* **Work to complete**: Return only the lines running from the first line of the listing through the one with "La$_2$Ac$_2$N$_2$Te$_3$ & C2/m", unchanged.

* **Given information**:

Simulation summary

crystal & space group & experiment & theory & volume [Å³/atom] \\
\hline
Cs$_4$CuO$_4$ & P$\bar{4}$2$_1$c & - & r2SCAN & 25.6 \\
NaNi$_2$AlO$_6$ & C2/m & - & r2SCAN+rVV10 & 11.1 \\
CsLaHf$_2$S$_6$ & P$\bar{3}$1m & - & r2SCAN & 33.1 \\
Cs$_3$W$_2$Cl$_9$ & R3m & Cs3W2Cl9 (P63/mmc): volume = 28.83 Å³/atom (diffraction) & r2SCAN+U+rVV10 & 28.9 \\
Cu4NiO5 & I4/m & - & r2SCAN & 9.7 \\
Na2FeSe2 & Ibam & - & r2SCAN+rVV10 & 22.6 \\
RbSb & P212121 & volume = 42.17 Å³/atom (diffraction) & r2SCAN+rVV10 & 41.9 \\
LaCrSb$_2$ & P4/nmm & - & PBE & 26.2 \\
NaAs & P2$_1$2$_1$2$_1$ & - & HSEsol & 23.7 \\
CuCoF$_6$ & P2$_1$/c & - & r2SCAN+U & 11.5 \\
SrPbU$_2$O$_8$ & R$\bar{3}$m & - & r2SCAN+rVV10 & 13.8 \\
Rb$_2$TlCrF$_6$ & Fm$\bar{3}$m & - & r2SCAN+U & 18.4 \\
BiCuGa$_2$Te$_2$ & I$\bar{4}$m2 & - & HSE06 & 29.1 \\
NaBa$_2$IrO$_6$ & Fm$\bar{3}$m & - & r2SCAN & 14.2 \\
NaRhI4 & P2/c & - & r2SCAN+rVV10 & 33.1 \\
ScOs$_2$Ga & Fm$\bar{3}$m & - & PBE & 15.4 \\
YPaPt$_2$ & Pmmn & - & PBEsol & 21.7 \\
SrCaAs & I4/mmm & - & r2SCAN+rVV10 & 29.6 \\
Nb$_3$TeBr$_4$Cl$_3$ & P3m1 & - & r2SCAN+rVV10 & 26.2 \\
La$_2$Ac$_2$N$_2$Te$_3$ & C2/m & - & r2SCANh & 30.6 \\
LiVF$_3$ & R$\bar{3}$ & - & r2SCAN+U & 10.8 \\
CoOsAs$_4$ & C2/m & - & r2SCAN & 16.2 \\
NaCaY$_2$F$_9$ & P6$_3$ & - & r2SCAN & 12.5 \\
ZnAl7 & Fm-3m & - & r2SCAN & 15.8 \\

* **Answer to this task**:
Simulation summary

crystal & space group & experiment & theory & volume [Å³/atom] \\
\hline
Cs$_4$CuO$_4$ & P$\bar{4}$2$_1$c & - & r2SCAN & 25.6 \\
NaNi$_2$AlO$_6$ & C2/m & - & r2SCAN+rVV10 & 11.1 \\
CsLaHf$_2$S$_6$ & P$\bar{3}$1m & - & r2SCAN & 33.1 \\
Cs$_3$W$_2$Cl$_9$ & R3m & Cs3W2Cl9 (P63/mmc): volume = 28.83 Å³/atom (diffraction) & r2SCAN+U+rVV10 & 28.9 \\
Cu4NiO5 & I4/m & - & r2SCAN & 9.7 \\
Na2FeSe2 & Ibam & - & r2SCAN+rVV10 & 22.6 \\
RbSb & P212121 & volume = 42.17 Å³/atom (diffraction) & r2SCAN+rVV10 & 41.9 \\
LaCrSb$_2$ & P4/nmm & - & PBE & 26.2 \\
NaAs & P2$_1$2$_1$2$_1$ & - & HSEsol & 23.7 \\
CuCoF$_6$ & P2$_1$/c & - & r2SCAN+U & 11.5 \\
SrPbU$_2$O$_8$ & R$\bar{3}$m & - & r2SCAN+rVV10 & 13.8 \\
Rb$_2$TlCrF$_6$ & Fm$\bar{3}$m & - & r2SCAN+U & 18.4 \\
BiCuGa$_2$Te$_2$ & I$\bar{4}$m2 & - & HSE06 & 29.1 \\
NaBa$_2$IrO$_6$ & Fm$\bar{3}$m & - & r2SCAN & 14.2 \\
NaRhI4 & P2/c & - & r2SCAN+rVV10 & 33.1 \\
ScOs$_2$Ga & Fm$\bar{3}$m & - & PBE & 15.4 \\
YPaPt$_2$ & Pmmn & - & PBEsol & 21.7 \\
SrCaAs & I4/mmm & - & r2SCAN+rVV10 & 29.6 \\
Nb$_3$TeBr$_4$Cl$_3$ & P3m1 & - & r2SCAN+rVV10 & 26.2 \\
La$_2$Ac$_2$N$_2$Te$_3$ & C2/m & - & r2SCANh & 30.6 \\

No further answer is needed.